What to do
Use the text on Skara Brae to answer these questions.
1. In what year were the remains of the settlement found?
2. Who excavated the site in 1928, and to which university did he belong?
3. What was found strewn along the main passageway?

Skara Brae

Click on the Pictures for a close-up view


Skara Brae is one of the most fascinating prehistoric sites in Scotland. It is on the western facing, Atlantic coast of Orkney. The remains of this prehistoric settlement were found in 1850 after a particularly bad storm had ripped turf away from the sand dunes on the edge of Skaill Bay. The fury of the storm revealed the remains of a group of remarkable stone houses. For the first time in almost 5,000 years the village was once more exposed to the light of day.

In 1924 the site was taken over by the Ministry of Works and a sea wall was built to hold back erosion of the shore line. In 1928 Prof Gordon Childe, of Glasgow University, excavated the site and stablised these important buildings.

Nobody is quite sure when Skara Brae was first inhabited, as it is clear from the excavations that the earliest of the surviving buildings (radio carbon dated to 3,215 BC) have been built on the foundations of much earlier ones. The most recent structures, however, were abandoned very suddenly. A small pile of bone beads was found strewn along the main passageway suggesting that the owner of the necklace had snapped its cord whilst rushing from house seven, and had no time to collect the dropped beads.

Recorded information
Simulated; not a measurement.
{"material": "Imm2 Cu₂GeTe₃(010) on Pa-3 PtP₂(100)", "family": "metals on semiconductors and insulators", "design": {"substrate": "PtP2", "film": "Cu2GeTe3", "fit": 1}, "method": "One abrupt interface between two stoichiometric slabs in vacuum, at 0 K, with the film strained to the substrate. Indices are on the axes of each space group's standard setting. Each crystal was relaxed beforehand in r²SCAN+rVV10 in VASP. The learned potential PET-MAD ranked its faces and endings, and with D3 chose the arrangement, and but for magnetic metals and some other magnets set the film's thinning and inner displacements and each slab's far face, which DFT holds as they are. r²SCAN+rVV10 in our DFT code (PAW, 480 eV, dipole correction) relaxed up to 6 Å on each side of the interface, and the same atoms of each slab alone, for up to three pairs of endings. The values are those of the pair with the highest work of separation less the cost of its two cuts, which is the potential's less what the bare slabs gain in DFT. Band edges are those of the unstrained bulk crystals in HSE06, plus any spin–orbit shift from r²SCAN in VASP, lined up by the atoms' potentials in each slab's middle, and followed to the interface along any field there.", "check_against_measurements": {"summary": "The barriers were compared with published measurements on 249 pairs, whatever face was measured and with a pair's two barriers related by its measured gap, and were 0.45 eV off for electrons and 0.53 for holes (root mean square), with the largest misses on wide gaps. Their differences between two substrates under one metal beat predicting none, though for electrons only narrowly without the gaps of over 5 eV, but those between two metals on one substrate didn't: they were 0.44 eV off against 0.38, though 70% of those measured at 0.2 eV or more had the right sign. The works were compared with those of 62 pairs, mostly from liquid drops on ceramics or glass and then raised by 28% (the median by which the solid metals' calculated surface energies exceed their liquids' measured surface tensions), and were 0.76 J/m² too high on average, most of all on nitrides, SiC and diamond, and their differences were worse than predicting none (1.04 against 0.54 J/m²). The dipole is unchecked. Where two metals' barriers were calculated to differ by 0.65 eV or more, the measured difference was typically a third of that, so a ranking of metals is the calculation's, and may not hold in real contacts. The 25 electron barriers that were calculated at 0.6 eV or less, with 1.5 eV or more for holes, were 0.5 eV too low on average. About a fifth of the library was added after this comparison: most of its magnets, ordered alloys and semimetals, every crystal of over 24 atoms, and those with Pr, Nd or a noble gas. Eleven electron barriers with those metals, seven of them Cr's, were then 0.77 eV off, or 0.43 without Cr on BN, which was 2.2 eV too low. Three more were stopped unfinished.", "properties": {"electron barrier": {"bar": "missed, with an error in a change of substrate of 0.63 eV, against a bar of 0.40 and 1.31 for predicting no change", "least_change_taken_as_resolved": "0.65 eV"}, "hole barrier": {"bar": "missed, with an error in a change of substrate of 0.80 eV, against a bar of 0.40 and 1.71 for predicting no change", "least_change_taken_as_resolved": "0.8 eV"}}, "failed": {"a barrier's change between two metals on one substrate": "an error of 0.44 eV, against a bar of 0.40 and 0.38 for predicting no change", "work of separation": "an error in a change of 1.04 J/m², against a bar of 0.45 and 0.54 for predicting no change"}}, "known_limit": "Against measurements of liquid metals on crystals with a gap, this method's works of separation did worse than predicting no change. They are those of ideal, clean faces, and can be many times the measured ones, above all on diamond, SiC and nitrides.", "warnings": ["Nothing tests how far the two crystals would react in time, or whether this interface could be grown. Other faces, endings or oxygen contents can give very different values."], "caution": "Some of these results are doubtful; see the notes after them.", "substrate": {"formula": "PtP2", "space_group": "Pa-3", "lattice_lengths_A": [5.713, 5.713, 5.713], "face": "(100)", "cells_in_the_ending": 1, "outer_planes_before_relaxing": "P₂, Pt₂ at 0.6 Å, P₂ at 1.3 Å, P₂ at 2.9 Å", "on_the_relaxed_bare_face": "each element's outermost atom lies at a depth of 0.0 Å for P and 0.7 Å for Pt", "hse06_gap_eV": 1.76, "r2scan_rvv10_gap_without_spin_orbit_coupling_eV": 1.41, "spin_orbit_coupling_included": true, "bare_ionisation_energy_eV": 6.14, "bare_electron_affinity_eV": 4.38}, "film": {"formula": "Cu2GeTe3", "space_group": "Imm2", "lattice_lengths_A": [4.28, 12.592, 5.886], "face": "(010)", "cells_in_the_ending": 1, "outer_planes_before_relaxing": "CuTe, GeTe at 2.2 Å", "on_the_relaxed_bare_face": "each element's outermost atom lies at a depth of 0.0 Å for Te, 0.7 Å for Cu and 2.3 Å for Ge", "note": "The lattice lengths are the unstrained crystal's, and the bare levels the strained film's.", "bare_work_function_eV": 4.65}, "fit": "4 cells of Cu₂GeTe₃(010) on 3 of PtP₂(100), with [001] along [010], in 97.9 Å² and 192 atoms; the film is strained by +0.1% and −2.9% in the plane and +1.5% along its normal", "values": {"electron_barrier_eV": 0.98, "hole_barrier_eV": 0.78, "work_of_separation_J_per_m2": 1.12,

Response to this task
1. 1850
2. Prof Gordon Childe, of Glasgow University
3. A small pile of bone beads